George informed the recruiters in Brisbane that he was 20 years old and stated his occupation as farmer. After spending some time in a depot battalion at Enoggera, George boarded the “Boorora” in Brisbane on 16th August 1916. The embarkation roll shows George as part of the 4th reinforcements for the 52nd Battalion.
The 52nd Battalion had been created in Egypt during the doubling of the size of the AIF in early 1916. The battalion was part of the 13th brigade of the 4th Division and had originally been made up of men from South Australia, Western Australia and Tasmania. The 52nd had suffered enormous casualties in its first major engagement at Mouquet Farm in July 1916 and from then on most of the battalion’s reinforcements came from Queensland.
George arrived in Plymouth in October 1916 and by December of that year he was finally posted to his battalion in France. As the spring of 1917 approached, the German forces on the Somme began a strategic withdrawal to previously prepared defensive positions on the Hindenburg Line. The British (which included the Australians) followed the withdrawal until they encountered the Hindenburg Line.
On 2nd April, George would have experienced his first action when the 52nd attempted a breach of the Hindenburg Line at Noreuil. The attack, as would a similar attempt ten days later at Bullecourt, would be spectacularly unsuccessful. Once the fact that sending waves of unprotected infantry against formidable defences was a fruitless waste, the decision was made to abandon the Somme and move the point of attack to Belgian Flanders and the Ypres salient.

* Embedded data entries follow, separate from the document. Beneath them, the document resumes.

Relaxed structures: CSi7

Films of CSi7 with (010) faces were cut to different thicknesses. Each has the bulk's composition, and bare surfaces. Indices refer to the conventional cell of the ordered crystal (Cm). The in-plane lattice was held at the bulk's, and all atoms relaxed.

The (010) surface of CSi7 (Cm), 3.6 Å film, relaxed in PBEsol:
16
Lattice="6.3427 -0.0002 0 -2.1356 11.9457 0 0 0 14.8134" pbc="T T F"
Si -1.259 10.268 5.91
Si 5.016 1.607 6.123
Si 0.909 7.109 6.239
Si 3.27 11.385 6.933
Si -0.918 8.281 7.103
C 2.997 4.358 7.341
Si 0.328 11.171 7.266
Si 3.297 2.562 7.397
Si 2.229 8.535 7.416
Si 1.396 5.198 7.547
C 1.93 10.331 7.472
Si 0.15 2.308 7.71
Si 4.338 5.412 7.88
Si 1.977 1.136 8.574
Si 3.948 7.58 8.69
Si -0.191 4.295 8.903

The (010) surface of CSi7 (Cm), 5.4 Å film, relaxed in PBEsol:
24
Lattice="6.3427 -0.0002 0 -2.1356 11.9457 0 0 0 16.6267" pbc="T T F"
Si 5.218 1.503 6.039
Si 1.54 7.591 6.074
C 3.025 4.32 6.744
Si 3.271 2.556 6.785
Si 1.577 5.393 6.949
Si -0.592 7.915 6.999
Si -1.328 10.131 7.058
Si 3.035 11.328 7.07
Si 1.803 1.558 8.313
Si 5.835 2.12 8.313
Si -0.166 4.52 8.313
Si 3.821 4.969 8.313
Si 3.885 7.322 8.313
Si 1.755 8.566 8.313
C 1.858 10.488 8.313
Si 0.186 11.288 8.313
Si -0.592 7.915 9.628
Si -1.328 10.131 9.568
Si 3.035 11.328 9.556
Si 1.577 5.393 9.677
Si 3.271 2.556 9.842
C 3.025 4.32 9.882
Si 5.218 1.503 10.587
Si 1.54 7.591 10.552

The (010) surface of CSi7 (Cm), 7.3 Å film, relaxed in PBEsol:
32
Lattice="6.3427 -0.0002 0 -2.1356 11.9457 0 0 0 18.4401" pbc="T T F"
Si 5.149 1.383 5.892
Si 1.346 7.539 6.125
Si -1.031 10.586 6.537
Si 3.32 2.525 6.834
C 2.995 4.3 6.859
Si 1.471 5.283 6.931
Si -0.678 8.298 6.969
Si 3.132 11.363 7.187
Si -0.255 1.915 8.029
Si -0.165 4.284 8.189
Si 1.945 8.582 8.232
Si 3.918 5.032 8.277
Si 3.997 7.384 8.331
Si 2.017 1.465 8.386
C 2.032 10.487 8.455
Si 0.226 11.109 8.502
Si 1.294 5.136 9.938
C 3.1 4.514 9.985
Si 5.065 1.412 10.109
Si 0.949 7.438 10.054
Si 3.013 2.609 10.209
Si 2.85 11.005 10.163
Si -1.233 10.257 10.251
Si -1.323 7.888 10.411
Si 4.2 5.39 11.253
Si 0.389 2.326 11.471
Si 0.403 11.256 11.509
Si 2.252 8.497 11.606
C 1.927 10.273 11.581
Si 0.037 4.613 11.903
Si 2.414 1.567 12.315
Si 4.081 7.356 12.548

The (010) surface of CSi7 (Cm), 9.1 Å film, relaxed in PBEsol:
40
Lattice="6.3427 -0.0002 0 -2.1356 11.9457 0 0 0 20.2535" pbc="T T F"
Si 5.163 1.421 5.988
Si 1.399 7.559 6.097
Si -1.097 10.532 6.364
Si -0.682 8.275 6.831
Si 3.344 2.591 6.898
C 3.042 4.364 6.988
Si 1.538 5.363 7.02
Si 3.156 11.346 7.21
Si -0.237 1.972 8.114
Si 4.059 7.387 8.233
Si 2.006 8.522 8.207
Si 2.015 1.415 8.312
Si -0.121 4.346 8.299
Si 0.181 11.053 8.301
C 2.003 10.439 8.447
Si 3.943 5.053 8.456
Si 5.037 1.404 10.127
Si 3.015 2.557 10.127
C 3.112 4.473 10.127
Si 1.301 5.12 10.127
Si 1.124 7.497 10.127
Si -1.114 8.097 10.127
Si -1.16 10.416 10.127
Si 2.805 11.004 10.127
Si 3.943 5.053 11.797
C 2.003 10.439 11.806
Si 2.015 1.415 11.941
Si -0.121 4.346 11.954
Si 4.059 7.387 12.02
Si 2.006 8.522 12.046
Si 0.181 11.053 11.952
Si -0.237 1.972 12.139
Si 3.156 11.346 13.043
Si 1.538 5.363 13.233
C 3.042 4.364 13.265
Si 3.344 2.591 13.356
Si -0.682 8.275 13.423
Si -1.097 10.532 13.889
Si 1.399 7.559 14.156
Si 5.163 1.421 14.266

In May 1917, the 52nd Battalion travelled by train north into Belgium and into camp where preparations were made for the opening gambit of the Flanders campaign. The 52nd battalion war diary records senior officers making reconnaissance sorties of the Messines Ridge. All ranks were shown a large scale model of the ground over which they would advance. The battle of Messines began with the blowing of 19 underground mines at 3:10am on 7th June 1917. The Australian 3rd Division under Major General John Monash advanced at first light and secured the planned objectives.
The 4th Division advanced from the jumping off tapes through the newly established lines of the 3rd Division later in the day. By that time the German defenders had recovered from the initial shock of their frontline having been blown up and artillery fire was rained down on the advancing Australians.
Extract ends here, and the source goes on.